Very well, the man who disputes none of them we concede to be entitled to go at large. But that is concession enough. We cannot go any further than that; for we know that in all matters of mere opinion that same man is insane–just as insane as we are; just as insane as Shakespeare was. We know exactly where to put our finger upon his insanity: it is where his opinion differs from ours.

 

This is a handy working definition of round the twist for our purposes. It allows me to exclude a number of artists from consideration. I may have been disappointed to learn, for example, of David Mamet’s emergence as a Tea Partier, but while I feel free to regard his stated reasons for his ideological shift to be baffling and shallow, I don’t think they are, on their own, a basis for rejecting his work. (I dislike current Mamet because he’s become a mannered writer who hasn’t grown an inch in the last ten years. But his earlier stuff, from American Buffalo to Glengarry Glen Ross, still plays.) I spent much of the 1990s laughing at Dennis Miller’s stand-up comedy, and some of the last 13 years bored with his new persona as a right wing pundit. Still, the old stuff remains funny, if dated. Tom Cruise’s adventures in Scientology may bemuse me, but I still loved Mission Impossible: Ghost Protocol. Nabokov supported the Vietnam War and Richard Nixon, two things I find insupportable, yet I can read Lolita with pleasure. So insanity, defined as a difference of opinion, is cause for a slight sting of disappointment, but not necessarily for divorce from the artist.
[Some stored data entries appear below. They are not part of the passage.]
Calculated properties

[GGA-PBE] Ni3Co5SiGe3 (P3m1): magnetic moment per atom = 0.14 μB per atom
[PBE+U] FeVSrO4 (Cm): magnetic moment per atom = 0.00 μB per atom
[PBE+U] MnGdP (P-62m): magnetic moment per atom = 1.38 μB per atom
[GGA-PBEsol] Pb2AsVO6 (Pmm2): magnetic moment per atom = 0.04 μB per atom
[LDA] Sb2RuCoO6 (P4mm), 1 GPa (remark: doubtful: it relaxed to a cell whose proportions differ from the given one's by over 8%): magnetic moment per atom = 0.00 μB per atom
[GGA-PBEsol] PtFe2 (R32), constrained to the Ru2Pt lattice: magnetic moment per atom = 1.95 μB per atom
[PBE+U] EuGa2Al2O7 (C2/c): magnetic moment per atom = 0.58 μB per atom
[PBE+U] V2Cr3O8 (P21): magnetic moment per atom = 0.92 μB per atom
[GGA-PBE] MnS (I-4m2), -2.25% biaxial strain in (001), no Poisson relaxation: magnetic moment per atom = 0.00 μB per atom
[GGA-PBEsol] Ru2SrBaO6 (Imm2): magnetic moment per atom = 0.35 μB per atom
[LDA] FeCo2Pd (Pmmm): magnetic moment per atom = 1.54 μB per atom
[GGA-PBE] In2NiIr5C2 (P4/mbm): magnetic moment per atom = 0.00 μB per atom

At the PBEsol+SOC level, FeSc4Zn3 (P4/mmm, tetragonal) shows a DOS within ~0.2 eV of E_F of 0.784 states/eV per atom.
At the LDA level, Nb2AlC MAX phase (P63/mmc) shows a DOS within ~0.2 eV of E_F of 0.397 states/eV per atom.
According to HSE06+D3, C28H26Si2 (P-1, triclinic) (remark: doubtful) has a reciprocal of the direction-averaged inverse hole effective mass of 2.893 m_e.
At the PET-OMat-S (machine-learned potential) level, MoN2Nb (P-3m1, trigonal) shows a bulk modulus of 320 GPa.
According to PET-OMat-S (machine-learned potential), NiCo5Ge3 (P63/mcm) has an atomic volume of 11.6 A^3/atom.
At the PBEsol level, Sr2AlNbO6 (P4/mmm) (-2% uniaxial strain along [001]) shows a calculated direct band gap of 1.069 eV.
At the HSE06 level, gallium tantalate (P1, triclinic) shows a calculated VBM–CBM gap of 4.69 eV. Experimentally, GaTaO4 (P2/c) has a band gap of 4.61 eV (powder, diffuse reflectance).
According to r²SCAN-L, lanthanum dicarbide (Fm-3m, cubic) has a calculated VBM–CBM gap of 0.00 eV. Experiment gives LaC2 (phase not stated) a band gap of 0 eV (a metal, no gap).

Task: estimate the r2SCAN meta-GGA result for near-interface Mg_Zn in an a-HfO2/a-InGaZn4O7 stack (2.3 Å from interface 1 on the amorphous InGaZn4O7 side) (remark: one site in one model; shallow levels aren't counted).
Answer: charge state stable throughout the band gap of amorphous InGaZn4O7 0.00 e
With transition-state theory on rev-vdW-DF2//r2SCAN+rVV10, we obtain for the reaction SiH3Cl(g) → SiH3* + Cl* (dissociative adsorption) at the two atoms of one dimer (bare Si and bare Si) on otherwise hydrogen-covered silicon (001)-(2×1) surface (lateral cell area of 2.36 nm²) (remark: r2SCAN+rVV10 missed its lab check on barriers) a log10 of the rate of crossing the barrier in s⁻¹ (from the gas at 1 Torr, per free site, 400 °C) of 3.0, a log10 of the rate of crossing the barrier in s⁻¹ (from the gas at 1 Torr, per free site, 600 °C) of 2.8, a log10 of the rate of crossing the barrier in s⁻¹ (from the gas at 1 Torr, per free site, 800 °C) of 2.7, a log10 of the rate of crossing the barrier in s⁻¹ (from the gas at 1 Torr, per free site, 1000 °C) of 2.7, a log10 of the rate constant of crossing the barrier in s⁻¹ (from the adsorbed state, 400 °C) of 11.0 and a log10 of the rate constant of crossing the barrier in s⁻¹ (from the adsorbed state, 600 °C) of 11.3.

With transition-state theory on HSE06-D3(BJ)//r2SCAN+rVV10, we obtain for the etch step (*O)3Si(CF3) + H2O(g) → (*O)3Si(OH) + CHF3(g) (H2O replacing CF3) on (101) surface of α-cristobalite SiO$_2$ with a single-silanol density of 4.9 nm⁻² (1.63 nm² slab model) (remark: r2SCAN+rVV10 missed its lab check on barriers; a higher saddle may lie on the way) a log10 of the rate of crossing the barrier in s⁻¹ (from the gas at 1 Torr, per free site, 25 °C) of -17.7, a log10 of the rate of crossing the barrier in s⁻¹ (from the gas at 1 Torr, per free site, 250 °C) of -9.4, a log10 of the rate of crossing the barrier in s⁻¹ (from the gas at 1 Torr, per free site, 600 °C) of -4.8, a log10 of the rate constant of crossing the barrier in s⁻¹ (from the adsorbed state, 25 °C) of -15.6, a log10 of the rate constant of crossing the barrier in s⁻¹ (from the adsorbed state, 250 °C) of -4.0 and a log10 of the rate constant of crossing the barrier in s⁻¹ (from the adsorbed state, 600 °C) of 2.2.

Calculations on the reaction PH3(g) → PH2* + H* (dissociative adsorption) at the two atoms of one dimer (bare Ge and bare Ge) on clean Si(001) (2×1) with two atomic layers of Ge on top (lateral cell area of 2.36 nm²) with transition-state theory on rev-vdW-DF2//r2SCAN+rVV10 (remark: r2SCAN+rVV10 missed its lab check on barriers) yield a log10 of the rate of crossing the barrier in s⁻¹ (from the gas at 1 Torr, per free site, 400 °C) of 1.1, a log10 of the rate of crossing the barrier in s⁻¹ (from the gas at 1 Torr, per free site, 600 °C) of 1.4, a log10 of the rate of crossing the barrier in s⁻¹ (from the gas at 1 Torr, per free site, 800 °C) of 1.6, a log10 of the rate of crossing the barrier in s⁻¹ (from the gas at 1 Torr, per free site, 1000 °C) of 1.9, a log10 of the rate constant of crossing the barrier in s⁻¹ (from the adsorbed state, 400 °C) of 5.6 and a log10 of the rate constant of crossing the barrier in s⁻¹ (from the adsorbed state, 600 °C) of 7.2.

With transition-state theory on HSE06-D3(BJ)//r2SCAN+rVV10 with a ωB97M-V cluster correction, we obtain for the etch step (*Ge)(*GeH)2GeF + HF(g) → (*Ge)(*GeH)GeF2 + *GeH2 (HF breaking the Ge-Ge chain bond) on Ge(110), with one H on each top Ge atom (1.36 nm² cell) (remark: r2SCAN+rVV10 missed its lab check on barriers) a log10 of the rate of crossing the barrier in s⁻¹ (from the gas at 1 Torr, per free site, 25 °C) of -26.9, a log10 of the rate of crossing the barrier in s⁻¹ (from the gas at 1 Torr, per free site, 250 °C) of -14.0, a log10 of the rate of crossing the barrier in s⁻¹ (from the gas at 1 Torr, per free site, 600 °C) of -7.0, a log10 of the rate constant of crossing the barrier in s⁻¹ (from the adsorbed state, 25 °C) of -24.0, a log10 of the rate constant of crossing the barrier in s⁻¹ (from the adsorbed state, 250 °C) of -8.5 and a log10 of the rate constant of crossing the barrier in s⁻¹ (from the adsorbed state, 600 °C) of -0.2.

Charles Krafft, however, occupies a different position. We’re not dealing with a difference of opinion here. The historical reality of the Holocaust–that is, the Third Reich’s policy initiatives to exterminate Jews, Roma, Sinti, Slavs, Russian war prisoners,  Homosexuals, and Jehovah’s Witnesses–has been proven by mountains of physical, testimonial, photographic, and documentary evidence. Though the evidence can’t quite reach 8+7=15, that’s only because real world proof is always less compelling than mathematical proof. Historians will continue to refine our knowledge of events within the camps, ghettos, and on open fields of the western Soviet Union as further evidence emerges from archives. But none of that will change the fundamental facts. The evidence leaves no reasonable doubt of the Hitler regime’s guilt in the deliberate murder of 17 million people in Germany and German occupied territories, including 5-7 million Jews. That Krafft denies evidence that is available for anyone to investigate and instead prefers to believe that a racist conspiracy theory can account for Adolf Hitler’s poor reputation suggests that Krafft isn’t “in the working essentials” sane.

How then to treat Krafft’s art? I’m sure it’ll be necessary to reevaluate a great deal of it. How much of what was previously read as satirical or ironic can now be read as propaganda? Can great art be made from evil intentions and lies (see Birth of a Nation or Triumph of the Will)? Was Krafft’s art great or merely fashionable? If great, it may survive the controversy surrounding its creator (see Ezra Pound); if fashionable, Krafft’s disgrace will swallow it. Since I’ve seen Krafft’s work only after learning he’s a Holocaust denier, I find it hard to divorce myself from that knowledge when judging his art. Some of his pieces may still retain an irony, but the character of the irony is probably different and, at times, more than slightly nauseating.

Whether that says something about me or about the art, I can’t yet say. (JIllian Steinhauer makes the case that Krafft’s views completely change his art , while Russell Smith at the Global and Mail, argues the opposite.)

What do you, the readers at home, think? Can you appreciate the art of someone whose views turn your stomach? Can great art be made with evil intentions? Do you think that Krafft’s art can ever be separated from Krafft’s personal reputation?